Analysis      Figure 10–13 shows the lever separated into two free-body diagrams. The point of interest is labeled “element K” at the right end of the lever where it joins the fixed support. The element is subjected to bending stress due to the reaction moment at the support, M_{2} . It is also subjected to torsional shear stress due to the torque, T.

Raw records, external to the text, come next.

We ran r2SCANh on NiPS3 (space group C2/m) (r2SCAN+rVV10 optimized structure) and found that its computed smallest direct gap is 2.73 eV. Measurements on NiPS3 (C2/m) find an optical gap of 1.6 eV (monoclinic).
When dimorphite (As4S3) (space group Pnma) is calculated with r2SCAN+rVV10, the K0 is 11 GPa. In the lab, As4S3 (Pnma) shows a bulk modulus of 17 GPa (dimorphite, static compression).
When zinc blende InSb (space group F-43m) is calculated with r2SCAN+D4, the V/N is 35 Å³ per atom. As measured, InSb (F-43m) has a volume of 33.85 Å³/atom (diffraction).
When Cs2TeI6 (space group Fm-3m) is calculated with LAK, the computed smallest direct gap is 1.77 eV.
When CsCl-type TlBr (space group Pm-3m) is calculated with rev-vdW-DF2, the V/N is 31 Å³ per atom. As measured, it has a volume of 31.52 Å³/atom (diffraction).
When NbYSr2O6 (space group P2_1/c) is calculated with LDA, the V/N is 13 Å³ per atom. When it is measured, the volume is 14.05 Å³/atom (293 K, diffraction).
We ran LDA on CaTi2O4-type Cr2MgO4 and found that its isotropic shear modulus is 112 GPa, its tensile modulus (isotropic) is 287 GPa, its isotropic transverse contraction ratio is 0.282, its elastic modulus C11 is 372 GPa, its elastic modulus C12 is 143 GPa and its elastic modulus C13 is 91.6 GPa.
We ran G0W0@r2SCAN on wurtzite MgTe (space group P63mc) (on the r2SCAN+rVV10 structure) and found that its computed smallest direct gap is 4.14 eV. As measured, it has a band gap of 3.49 eV (β, wurtzite, direct).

First-principles data

PBE run on NbWTe4, nanosheet, at an in-plane biaxial strain of +3% finished: unit-cell parameter a = 3.713 Å, unit-cell parameter b = 6.434 Å, vertical height h between the lowest and highest atoms = 3.710 Å
PBEsol run on Ag, (001) surface, d_slab = 10.4 Å (remark: doubtful: it includes the strain energy of another functional's geometry) finished: γ_surf = 1.07 J/m2 [experimental value: Ag (Fm-3m): mean surface energy = 1.13 J/m² (solid-vapor interface)]
PBE run on Fe3Co2Pt (P4/mmm), (110) surface, d_slab = 3.9 Å finished: average nearest-neighbor distance = 2.420 Å, slab thickness between the outermost nuclei = 1.927 Å, shortest interatomic distance = 2.371 Å
PBEsol run on CdCrSe2 (R3m), (11-20) surface, d_slab = 4.2 Å finished: average nearest-neighbor distance = 2.482 Å, slab thickness between the outermost nuclei = 2.205 Å, shortest interatomic distance = 2.418 Å
PBE+D3 run on Zn2SeTe (R3m), (11-20) surface, d_slab = 8.3 Å finished: ionization potential (IP) = 5.35 eV
PBEsol run on NaC (Immm) finished: ε∞ (isotropic average) = 2.670, zero-frequency electronic refractive index (directional average) = 1.634
PBEsol run on H4MnO2Cl2 (C2/m), Br atom occupying a Cl lattice site (Br_Cl), on 1 of 8 sublattice sites (remark: not the ground state; doubtful: the cell isn't fully relaxed) finished: net spin magnetisation per cell = 20 Bohr magnetons, highest spin moment of any atom = 4.457 Bohr magnetons
PBEsol run on MoSe2, nanosheet finished: CBM depth below vacuum = 3.77 eV
PBE run on MgZnGeO4 (C2/m), N atom occupying an O lattice site (N_O) (site 1 of 3), 6.25% N doping finished: net spin magnetisation per cell = 0.999 Bohr magnetons, highest spin moment of any atom = 0.382 Bohr magnetons
PBEsol run on Ir4Mn3Al (Im-3m), Ge atom occupying a Mn lattice site (Ge_Mn), on 1 of 12 sublattice sites finished: ΔE_sub = -0.47 eV
PBE run on PbHfS3 (Pnma), (010) surface, d_slab = 5.7 Å finished: CBM depth below vacuum = 4.03 eV
PBE0@PBE run on HfOS (P213), (001) surface, 11.3 Å film finished: calculated minimum direct band gap = 4.029 eV
MACE-MPA-0 (machine-learned potential) run on Si3H, Al atom occupying a Si lattice site (Al_Si) (site 2 of 3) in a sheet, on 1 of 24 sublattice sites finished: ΔE_sub = 0.57 eV
PBE run on MnP-type CrP (Pnma), (100) surface, 5.3 Å film (remark: doubtful) finished: DOS near EF (about ±0.2 eV) = 1.107 states/eV per atom
PBE run on Hg3Zn3Se3TeS2 (P31m) finished: volumetric mass density = 6.384 g cm⁻³, average nearest-neighbor distance = 2.514 Å, unit-cell parameter a = 7.265 Å, unit-cell parameter c = 6.979 Å, mean bond length at the Te site for 4-fold coordination = 2.754 Å, mean bond length at the S site for 4-fold coordination = 2.467 Å
PET-MAD-S 1.6 (machine-learned potential) run on BaAl4 (I4/mmm), Zn substituting for Al (5-fold site), 1 in 20 finished: ΔE_sub = -0.10 eV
Simulation summary

formula	space group	system	method	density of states within about 0.4 eV of the Fermi energy [states/eV per atom]	net spin magnetisation per cell [Bohr magnetons]	max. atomic spin moment m_s [Bohr magnetons]
ScS	#194	Ti on the Sc site, on 1 of 18 sublattice sites	DFT (LDA)	0.623	0.002	0.001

DFT (PBE) gives WC-type TaC a volume of 12 Å3/atom. Experiment gives TaC (Fm-3m) a volume of 11.04 Å³/atom (diffraction).

DFT (PBEsol) predicts that BiNb2Ge2Sb in P4mm (+1.6% isotropic strain within the (100) plane) has a volume of 20 Å3/atom.

DFT (PBE) predicts that Hf5NbN6 in P-3m1 (+1% isotropic strain within the (0001) plane) has a volume of 12 Å3/atom.

DFT (r2SCAN) predicts that CsTlCl3 in Fm-3m (-2% isotropic strain within the (001) plane) has a volume of 34 Å3/atom.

Simulation summary

At the rVV10 level, VSn2PtSe8 (P3m1) (+0.8% uniaxial strain along [0001]) shows an atomic volume of 24.4 Å³/atom. At the DFT (PBEsol) level, tetragonal SnMg<sub>2</sub>SiN<sub>4</sub> (I-42m) shows a lowest photon energy hν with α ≥ 10 μm⁻¹ of 3.352 eV, a power reflection coefficient at 589 nm of 19.84 %, a n at 589 nm of 2.599, an extinction coefficient at 589 nm of 0.122, a n at 193 nm of 2.441 and an extinction coefficient at 193 nm of 1.160.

Results        Using the free-body diagrams in Figure 10-13,  we can show that

M_{1} = T = Pa = (1500 N)(150 mm) = 225 000 N·mm

M_{2} = Pb = (1500 N)(300 mm) = 450 000 N·mm

Then the bending stress on top of the bar, shown as element K in Figure 10–13(b), is

\sigma_{x} = \frac{M_{2}c}{I} = \frac{M_{2}}{S}

The section modulus S is

S = \frac{ \pi D^{3}}{32} = \frac{ \pi(30  mm)^{3}} {32} = 2651 mm³

Then

\sigma_{x} =  \frac{ 450  000  N·mm}{2651  mm^{3}} =  169.8 N/mm² = 169.8 MPa

The torsional shear stress is at its maximum value all around the outer surface of the bar, with the value of

\tau = \frac{T}{Z_{p}}

The polar section modulus Z_{p} is

Z_{p} = \frac{ \pi D^{3}}{16} = \frac{ \pi(30  mm)^{3}} {16} = 53011 mm³

Then

\tau =  \frac{ 225  000  N·mm}{5301  mm^{3}} =  42.4 N/mm² = 42.4 MPa

Comment  The bending and shear stresses are shown on the stress element K in Figure 10–14. This is likely to be the point of maximum combined stress, which will be discussed later in this chapter. At a point on the side of the bar on the y-axis, a larger shearing stress would exist because the maximum torsional shear stress combines with the maximum vertical shear stress due to bending. But the bending stress there is zero. That element should also be analyzed.